Posted by Mike Lemaire on November 30th, 2015

With most of the in-season tournaments now over, there are some definite early Pac-12 observations that can be made. Here are a few:

  • Best Way to Give Yourself a Headache: Commit to being a Washington fan for the whole season. The Huskies may very well become a force to be reckoned with by the time the season is over, but the current iteration of the team is a bit of a mess. The Huskies have six freshmen and newcomer Malik Dime in their rotation, and all the youth shows. They foul seemingly every other time down the court; they turn the ball over regularly; but perhaps most maddeningly, they take plenty of shots that would make any discerning basketball fan roll his eyes. But they also have given themselves chances to win because they are athletic, relentless on the glass and consistently harass opposing shooters. The future may be bright for this program, but the present can be painful to watch.
So far Wayne Tinkle is doing everything right on and off the court in Corvallis. (Getty)

So far Wayne Tinkle is doing everything right on and off the court in Corvallis. (Getty)
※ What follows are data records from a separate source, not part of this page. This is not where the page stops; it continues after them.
O4 0.00779 -0.00007 -0.00812
O5 -0.00343 -0.00124 -0.00008
O6 0.00070 0.00012 0.00103
O7 0.00136 -0.00010 0.00495
O8 -0.00151 -0.00055 0.00181
O9 -0.00107 -0.00140 -0.00175
O10 -0.00015 -0.00005 0.00172
O11 0.00095 0.00020 0.00085
O12 0.00318 0.00379 0.00459
O13 -0.00580 -0.00017 -0.00067
O14 -0.01682 0.00096 0.00208
O15 -0.00194 0.00017 0.00038
O16 -0.00073 0.00039 -0.00167
O17 0.00224 0.02158 0.01688
O18 -0.00168 0.00066 -0.00155
O19 -0.00006 -0.00048 -0.00030
O20 -0.00292 0.00220 -0.00033
O21 -0.00132 0.00319 -0.00726
O22 0.00182 -0.00146 -0.00011
O23 0.00012 -0.00272 0.00278
O24 -0.00208 0.00012 0.00205
O25 -0.00425 0.00538 0.00404
O26 -0.00162 -0.00124 0.00164
O27 -0.01835 -0.10176 -0.05968
O28 -0.00154 0.00151 0.00038
O29 0.00625 -0.00585 -0.00315
O30 0.00299 0.00063 0.00008
O31 0.00296 0.00033 0.00071
O32 -0.00102 -0.00401 0.00314
O33 -0.00063 0.00062 0.00114
O34 0.00144 -0.00034 -0.00031
O35 0.00201 0.00643 -0.00462
O36 -0.00180 -0.00058 -0.00273
O37 0.00004 -0.00024 -0.00026
O38 -0.00022 -0.00094 0.00007
Zn1 -0.00158 -0.00302 0.00314
Zn2 0.00047 -0.00258 0.00350
Sb1 -0.00109 0.01040 -0.00217
Sb2 0.00095 -0.00178 -0.00349
Sb3 0.00233 -0.00514 -0.00876
Sb4 0.00045 -0.00164 0.00358
Sb5 0.00111 -0.00065 -0.00412
Sb6 0.00046 0.00104 -0.00343
Sb7 -0.00025 -0.00487 0.00089
Sb8 0.00165 -0.00068 -0.00117
Sb9 -0.00199 0.00048 0.00268
Sb10 0.00182 -0.00200 0.00133
Sb11 -0.00307 0.00087 0.00039
Sb12 0.00032 0.00096 0.00150
Sb13 -0.00229 -0.00120 -0.00693
Sb14 0.00165 0.00280 -0.00039
Sb15 0.00388 0.00397 -0.00224
Sb16 -0.00252 -0.00288 0.00212
Sb17 -0.00328 -0.00079 0.00499
Sb18 0.00115 0.00187 -0.00244
Sb19 -0.03830 0.04088 0.04559
Sb20 0.00172 -0.00099 -0.00145
Sb21 0.06933 0.03594 0.01242
Sb22 -0.00323 -0.00005 0.00050
Sb23 -0.00069 -0.00037 0.00053
Sb24 0.00117 -0.00140 -0.00072

O27 moved by -0.00132 -0.01494 0.00001
O1 0.00134 -0.00022 0.00319
O2 0.00066 -0.00221 -0.00106
O3 0.00192 0.00124 0.00207
O4 -0.00360 -0.00275 0.00293
O5 -0.00168 0.00034 -0.00078
O6 0.00032 -0.00036 0.00045
O7 -0.00164 0.00123 -0.00807
O8 -0.00165 0.00050 -0.00133
O9 0.00003 0.00230 -0.00223
O10 -0.00123 0.00016 -0.00024
O11 -0.00050 -0.00129 0.00001
O12 -0.00356 -0.00240 -0.00674
O13 0.00196 0.00157 -0.00380
O14 0.01929 -0.00328 -0.00131
O15 -0.00070 -0.00092 0.00126
O16 -0.00097 -0.00084 -0.00034
O17 0.00268 -0.01818 -0.01370
O18 -0.00043 -0.00302 -0.00184
O19 -0.00018 -0.00098 -0.00076
O20 -0.00202 0.00009 0.00252
O21 0.00130 -0.00317 0.00916
O22 0.00102 -0.00048 0.00132
O23 -0.00061 -0.00205 0.00193
O24 0.00154 -0.00006 -0.00059
O25 0.00796 -0.00030 -0.00128
O26 -0.00181 0.00360 0.00019
O27 0.01823 0.10544 0.05973
O28 -0.00184 0.00197 -0.00071
O29 -0.00959 0.00223 0.00211
O30 0.00116 -0.00090 0.00213
O31 0.00226 -0.00007 0.00265
O32 -0.00029 -0.00020 -0.00109
O33 0.00023 0.00083 -0.00052
O34 0.00207 -0.00251 0.00148
O35 0.00251 0.00408 -0.00408
O36 0.00025 0.00014 0.00228
O37 -0.00048 0.00071 -0.00005
O38 -0.00050 -0.00094 0.00240
Zn1 -0.00051 0.00238 0.00133
Zn2 -0.00208 -0.00217 -0.00072
Sb1 -0.00120 -0.00813 0.00704
Sb2 0.00068 -0.00211 -0.00159
Sb3 0.00061 0.00467 0.01065
Sb4 0.00245 0.00437 0.00158
Sb5 0.00095 0.00154 -0.00379
Sb6 0.00415 -0.00007 0.00068
Sb7 -0.00507 0.00512 -0.00789
Sb8 0.00151 -0.00132 0.00286
Sb9 -0.00230 0.00376 0.00123
Sb10 -0.00339 -0.00202 0.00622
Sb11 0.00169 0.00290 0.00047
Sb12 0.00009 0.00267 0.00134
Sb13 -0.00011 -0.00447 0.00607
Sb14 0.00142 -0.00518 0.00079
Sb15 -0.00066 -0.00257 -0.00312
Sb16 -0.00048 0.00548 -0.00202
Sb17 -0.00317 0.00090 -0.00061
Sb18 0.00096 0.00275 -0.00419
Sb19 0.03831 -0.04718 -0.04674
Sb20 0.00092 0.00059 -0.00298
Sb21 -0.06763 -0.03817 -0.01449
Sb22 -0.00218 0.00000 -0.00195
Sb23 -0.00044 -0.00119 0.00210
Sb24 0.00199 -0.00185 0.00043

O27 moved by 0.00380 0.00517 0.01356
O1 0.00148 0.00040 -0.00163
O2 0.00194 0.00152 -0.00568
O3 0.00219 0.00274 0.00069
O4 -0.01090 -0.00424 -0.01007
O5 0.00273 -0.00019 -0.00349
O6 0.00200 0.00115 0.00232
O7 0.00212 0.00496 0.00858
O8 -0.00144 0.00029 0.00270
O9 -0.00044 -0.00043 -0.00271
O10 0.00071 0.00032 0.00289
O11 0.00237 -0.00119 0.00207
O12 0.00270 0.00233 0.00287
O13 -0.00617 -0.00001 -0.00111
O14 -0.01208 -0.00113 -0.00384
O15 -0.00130 0.00001 -0.00064
O16 -0.00092 -0.00088 -0.00061
O17 0.00140 0.01713 0.00727
O18 -0.00159 0.00020 -0.00197
O19 -0.00140 -0.00120 0.00064
O20 -0.00140 -0.00010 0.00426
O21 -0.00048 -0.00510 0.00442
O22 -0.00359 -0.00060 0.00339
O23 -0.00024 -0.00136 0.00360
O24 -0.00164 0.00305 0.00411
O25 0.00376 0.00326 -0.00880
O26 -0.00110 0.00130 0.00387
O27 -0.02249 -0.09252 -0.14987
O28 -0.00166 0.00190 0.00288
O29 0.00956 -0.00545 -0.00844
O30 0.00186 -0.00035 0.00012
O31 0.00291 -0.00003 0.00294
O32 -0.00103 -0.00376 0.00248
O33 -0.00037 0.00209 0.00333
O34 0.00143 -0.00202 0.00118
O35 0.00223 0.00617 -0.00440
O36 0.00305 0.00023 0.01234
O37 -0.00012 -0.00107 0.00102
O38 0.00011 -0.00115 -0.00030
Zn1 -0.00001 -0.00078 0.00417
Zn2 -0.00088 -0.00155 0.00340
Sb1 -0.00881 -0.00019 -0.01411
Sb2 0.00109 -0.00346 -0.00595
Sb3 0.00363 -0.00989 -0.00468
Sb4 -0.00128 0.00168 0.00423
Sb5 0.00097 -0.00125 -0.00291
Sb6 -0.00074 0.00048 -0.00467
Sb7 -0.00098 -0.00383 0.00249
Sb8 0.00200 -0.00319 -0.00374
Sb9 -0.00240 0.00108 0.00320
Sb10 0.00210 -0.00144 0.00432
Sb11 -0.00247 0.00050 0.00165
Sb12 0.00119 0.00283 0.00002
Sb13 -0.00282 -0.00488 -0.00544
Sb14 -0.00037 0.00167 0.00268
Sb15 0.00008 0.00230 -0.00537
Sb16 -0.00023 0.00318 0.00019
Sb17 -0.00185 0.00116 0.00308
Sb18 0.00297 0.00280 -0.00811
Sb19 -0.07651 0.05071 0.11620
Sb20 -0.00251 0.00072 -0.00545
Sb21 0.11501 0.03456 0.04483
Sb22 -0.00275 0.00070 -0.00049
Sb23 0.00061 0.00069 -0.00171
Sb24 0.00081 -0.00088 -0.00422

O27 moved by -0.00380 -0.00517 -0.01356
O1 0.00067 -0.00027 0.00420
O2 0.00035 -0.00121 0.00004
O3 0.00225 0.00141 0.00311
O4 0.01495 0.00154 0.00491
O5 -0.00788 -0.00073 0.00267
O6 -0.00099 -0.00140 -0.00085
O7 -0.00245 -0.00398 -0.01201
O8 -0.00172 -0.00034 -0.00222
O9 -0.00062 0.00131 -0.00127
O10 -0.00210 -0.00021 -0.00142
O11 -0.00192 0.00011 -0.00122
O12 -0.00304 -0.00090 -0.00493
O13 0.00233 0.00140 -0.00335
O14 0.01428 -0.00106 0.00486
O15 -0.00133 -0.00076 0.00228
O16 -0.00077 0.00044 -0.00140
O17 0.00345 -0.01406 -0.00451
O18 -0.00053 -0.00254 -0.00142
O19 0.00116 -0.00026 -0.00170
O20 -0.00355 0.00241 -0.00212
O21 0.00041 0.00507 -0.00262
O22 0.00649 -0.00136 -0.00221
O23 -0.00025 -0.00343 0.00110
O24 0.00113 -0.00299 -0.00269
O25 0.00017 0.00179 0.01148
O26 -0.00230 0.00116 -0.00185
O27 0.02407 0.09295 0.14936
O28 -0.00172 0.00158 -0.00321
O29 -0.01296 0.00173 0.00738
O30 0.00231 0.00010 0.00208
O31 0.00230 0.00029 0.00038
O32 -0.00030 -0.00045 -0.00046
O33 -0.00004 -0.00066 -0.00273
O34 0.00208 -0.00083 0.00000
O35 0.00229 0.00435 -0.00431
O36 -0.00468 -0.00069 -0.01304
O37 -0.00033 0.00153 -0.00133
O38 -0.00084 -0.00073 0.00278
Zn1 -0.00207 0.00016 0.00026
Zn2 -0.00070 -0.00322 -0.00061
Sb1 0.00665 0.00261 0.01932
Sb2 0.00053 -0.00043 0.00090
Sb3 -0.00070 0.00954 0.00648
Sb4 0.00419 0.00098 0.00089
Sb5 0.00110 0.00213 -0.00500
Sb6 0.00536 0.00051 0.00193
Sb7 -0.00438 0.00413 -0.00953
Sb8 0.00116 0.00122 0.00546
Sb9 -0.00189 0.00315 0.00070
Sb10 -0.00366 -0.00260 0.00318
Sb11 0.00109 0.00328 -0.00081
Sb12 -0.00078 0.00081 0.00283
Sb13 0.00045 -0.00089 0.00467
Sb14 0.00344 -0.00407 -0.00231
Sb15 0.00314 -0.00082 0.00004
Sb16 -0.00276 -0.00062 -0.00003
Sb17 -0.00463 -0.00104 0.00125
Sb18 -0.00090 0.00182 0.00154
Sb19 0.07275 -0.05464 -0.11541
Sb20 0.00522 -0.00114 0.00106
Sb21 -0.11095 -0.03578 -0.04791
Sb22 -0.00267 -0.00075 -0.00093
Sb23 -0.00173 -0.00223 0.00434
Sb24 0.00236 -0.00237 0.00393

O28 moved by 0.01500 0.00000 0.00002
O1 0.00030 -0.00042 0.00324
O2 0.00158 0.00007 -0.00133
O3 0.00207 0.00176 0.00391
O4 0.00194 -0.00180 -0.00034
O5 -0.00383 0.00006 0.00140
O6 0.00526 0.00274 0.00242
O7 0.00178 0.00025 -0.00312
O8 0.01036 -0.00006 -0.00340
O9 -0.00053 0.00070 -0.00082
O10 0.03157 0.00909 0.02924
O11 0.00992 -0.00018 0.01168
O12 0.00508 0.00062 0.00111
O13 -0.00198 0.00111 -0.00221
O14 0.00131 -0.00081 0.00268
O15 -0.00200 -0.00032 0.00246
O16 -0.00180 -0.00033 -0.00114
O17 0.00371 0.00079 0.00057
O18 -0.00128 -0.00099 -0.00089
O19 -0.02010 -0.00243 0.00566
O20 -0.00084 0.00116 -0.00027
O21 0.00504 0.00165 0.00205
O22 0.00063 -0.00161 0.00005
O23 0.00030 -0.00743 0.00295
O24 0.01201 0.00701 -0.00532
O25 0.00095 0.00239 0.00079
O26 0.00265 -0.00168 0.00179
O27 0.00313 0.00104 -0.00046
O28 -0.16985 0.03530 -0.08468
O29 -0.00409 -0.00234 0.00050
O30 0.00024 0.00014 0.00122
O31 0.00100 -0.00201 -0.00189
O32 0.01618 0.00888 -0.00473
O33 0.03432 0.00482 -0.00157
O34 0.00085 -0.00141 -0.00004
O35 0.00277 0.00533 -0.00415
O36 0.00160 -0.00102 -0.00061
O37 -0.00650 0.02037 0.00026
O38 -0.00214 0.00382 0.00302
Zn1 -0.00191 0.00001 0.00171
Zn2 -0.00165 -0.00465 -0.00125
Sb1 -0.00132 0.00205 0.00206
Sb2 0.00118 -0.02235 -0.00409
Sb3 0.00006 -0.00176 -0.00027
Sb4 -0.00243 0.00491 -0.00188
Sb5 0.00140 0.00200 -0.00641
Sb6 -0.01396 -0.00177 -0.00462
Sb7 -0.00215 0.00025 -0.00393
Sb8 -0.01044 0.00880 0.01233
Sb9 -0.00051 0.00244 -0.00061
Sb10 -0.00029 -0.00271 0.00166
Sb11 0.00101 0.00083 -0.00313
Sb12 0.00639 0.00204 0.00852
Sb13 -0.00939 0.00057 0.00062
Sb14 0.00332 -0.00085 -0.00314
Sb15 -0.01525 -0.00345 -0.00051
Sb16 -0.00299 0.00023 0.00246
Sb17 -0.00187 0.00057 0.00056
Sb18 -0.00005 0.00476 -0.00143
Sb19 0.00195 -0.00115 0.00248
Sb20 -0.00243 -0.00008 -0.00120
Sb21 -0.00223 -0.00042 -0.00451
Sb22 0.00279 -0.00489 0.00019
Sb23 0.01309 -0.01217 0.02052
Sb24 0.09608 -0.05745 0.02385

O28 moved by -0.01500 0.00000 -0.00002
O1 0.00185 0.00056 -0.00068
O2 0.00073 0.00025 -0.00433
O3 0.00236 0.00240 -0.00012
O4 0.00214 -0.00098 -0.00490
O5 -0.00128 -0.00096 -0.00227
O6 -0.00446 -0.00304 -0.00102
O7 -0.00203 0.00090 0.00010
O8 -0.01360 0.00002 0.00388
O9 -0.00052 0.00017 -0.00317
O10 -0.03214 -0.00871 -0.02677
O11 -0.00946 -0.00096 -0.01083
O12 -0.00538 0.00078 -0.00313
O13 -0.00191 0.00025 -0.00225
O14 0.00093 -0.00136 -0.00181
O15 -0.00063 -0.00042 -0.00083
O16 0.00012 -0.00012 -0.00087
O17 0.00118 0.00191 0.00218
O18 -0.00084 -0.00136 -0.00250
O19 0.01968 0.00114 -0.00674
O20 -0.00411 0.00113 0.00246
O21 -0.00511 -0.00165 -0.00029
O22 0.00224 -0.00033 0.00114
O23 -0.00081 0.00272 0.00176
O24 -0.01245 -0.00669 0.00671
O25 0.00288 0.00272 0.00189
O26 -0.00614 0.00407 0.00001
O27 -0.00344 0.00131 0.00120
O28 0.16423 -0.02650 0.08281
O29 0.00086 -0.00134 -0.00154
O30 0.00391 -0.00041 0.00099
O31 0.00422 0.00225 0.00524
O32 -0.01738 -0.01308 0.00673
O33 -0.03591 -0.00355 0.00213
O34 0.00268 -0.00146 0.00120
O35 0.00175 0.00520 -0.00455
O36 -0.00318 0.00058 0.00012
O37 0.00619 -0.01985 -0.00052
O38 0.00142 -0.00572 -0.00054
Zn1 -0.00015 -0.00068 0.00274
Zn2 0.00005 -0.00011 0.00402
Sb1 -0.00096 0.00029 0.00287
Sb2 0.00104 0.01849 -0.00088
Sb3 0.00290 0.00133 0.00200
Sb4 0.00533 -0.00222 0.00702
Sb5 0.00066 -0.00114 -0.00149
Sb6 0.01847 0.00283 0.00184
Sb7 -0.00326 -0.00003 -0.00310
Sb8 0.01371 -0.01090 -0.01082
Sb9 -0.00379 0.00179 0.00453
Sb10 -0.00127 -0.00131 0.00591
Sb11 -0.00241 0.00297 0.00398
Sb12 -0.00607 0.00160 -0.00569
Sb13 0.00702 -0.00633 -0.00140
Sb14 -0.00023 -0.00153 0.00356
Sb15 0.01854 0.00500 -0.00471
Sb16 0.00002 0.00237 -0.00233
Sb17 -0.00463 -0.00045 0.00389
Sb18 0.00215 -0.00016 -0.00521
Sb19 -0.00121 -0.00435 -0.00402
Sb20 0.00511 -0.00022 -0.00323
Sb21 0.00353 -0.00086 0.00254
Sb22 -0.00817 0.00485 -0.00166
Sb23 -0.01632 0.00918 -0.02015
Sb24 -0.08867 0.04971 -0.02111

O28 moved by 0.00132 0.01494 -0.00001
O1 0.00069 0.00027 0.00000
O2 0.00108 0.00012 -0.00341
O3 0.00259 0.00221 0.00128
O4 0.00159 -0.00114 -0.00121
O5 -0.00331 -0.00002 0.00063
O6 0.02438 0.01071 0.01027
O7 0.00020 0.00043 -0.00071
O8 -0.00217 -0.00146 -0.00054
O9 -0.00022 0.00031 -0.00127
O10 0.01996 -0.00618 0.01744
O11 -0.00598 -0.00449 -0.00790
O12 -0.00050 -0.00162 -0.00108
O13 -0.00178 0.00006 -0.00225
O14 0.00113 -0.00125 0.00141
O15 -0.00119 0.00000 -0.00012
O16 -0.00168 0.00338 -0.00326
O17 0.00204 0.00014 -0.00084
O18 -0.00087 -0.00170 -0.00151
O19 0.00388 0.00685 -0.01184
O20 -0.00193 0.00230 -0.00094
O21 0.00032 0.00126 0.00188
O22 0.00106 0.00018 0.00152
O23 -0.00125 -0.00150 0.00320
O24 0.01673 0.00227 -0.00694
O25 0.00162 0.00216 0.00156
O26 -0.00123 -0.00337 0.00202
O27 0.00055 0.00090 0.00047
O28 0.01336 -0.13833 0.00470
O29 -0.00213 -0.00230 -0.00036
O30 0.00002 -0.00007 0.00242
O31 0.00058 0.00351 -0.00067
O32 0.00421 0.00064 0.00087
O33 0.00443 -0.00629 -0.00413
O34 0.00024 0.00542 -0.00067
O35 0.00257 0.00580 -0.00454
O36 0.00064 0.00109 0.00070
O37 0.00539 0.04774 0.01506
O38 -0.00070 0.00017 0.00244
Zn1 -0.00148 -0.00052 0.00288
Zn2 -0.00130 -0.00351 0.00011
Sb1 -0.00086 0.00104 0.00113
Sb2 -0.03708 -0.01105 -0.01396
Sb3 0.00111 0.00028 0.00024
Sb4 0.00391 -0.00034 0.00445
Sb5 0.00139 -0.00093 -0.00265
Sb6 -0.00345 0.00824 -0.00668
Sb7 -0.00181 -0.00088 -0.00143
Sb8 0.00673 0.00362 0.00236
Sb9 -0.00205 0.00248 0.00389
Sb10 -0.00072 -0.00077 0.00249
Sb11 -0.00050 0.00239 -0.00171
Sb12 -0.00607 -0.00683 0.00748
Sb13 -0.00869 0.00230 0.00277
Sb14 0.00213 -0.00122 -0.00124
Sb15 0.00035 0.00215 -0.00380
Sb16 -0.00012 -0.00130 0.00116
Sb17 -0.00160 -0.00470 -0.00001
Sb18 0.00121 -0.00058 -0.00271
Sb19 0.00036 0.00005 0.00097
Sb20 -0.00135 -0.01271 -0.00041
Sb21 -0.00035 0.00016 -0.00249
Sb22 0.00299 -0.00853 -0.00495
Sb23 0.00314 0.02716 0.01271
Sb24 -0.04019 0.07582 -0.01425

O28 moved by -0.00132 -0.01494 0.00001
O1 0.00148 -0.00013 0.00254
O2 0.00123 0.00020 -0.00227
O3 0.00184 0.00196 0.00251
O4 0.00246 -0.00165 -0.00396
O5 -0.00183 -0.00089 -0.00147
O6 -0.02291 -0.01084 -0.00859
O7 -0.00045 0.00069 -0.00234
O8 -0.00096 0.00139 0.00100
O9 -0.00082 0.00058 -0.00271
O10 -0.02126 0.00618 -0.01581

  • Best Example of Holiday Spirit: Attendance remains an issue across the Pac-12, but perhaps not for much longer if Oregon State coach Wayne Tinkle has anything to do with it. Tinkle handed out four free tickets for the Beavers’ game against Valparaiso last Tuesday because a fan on Twitter told the coach he would be cheering from home because money was tight. The fan, an Oregon native, subsequently brought his father, uncle and aunt with him to the game. Sadly for him and other Oregon State fans, though, the Beavers would end up falling short against an excellent Valparaiso team. The arena still wasn’t full, and drumming up much fan support for a program that has seen little recent success will be harder than Tinkle’s random acts of Twitter kindness. But give the second-year coach some credit. He didn’t have to do anything and the fan would have still supported the Beavers. Instead, he took the time to make someone’s day, and in the process likely winning his program a fan for life.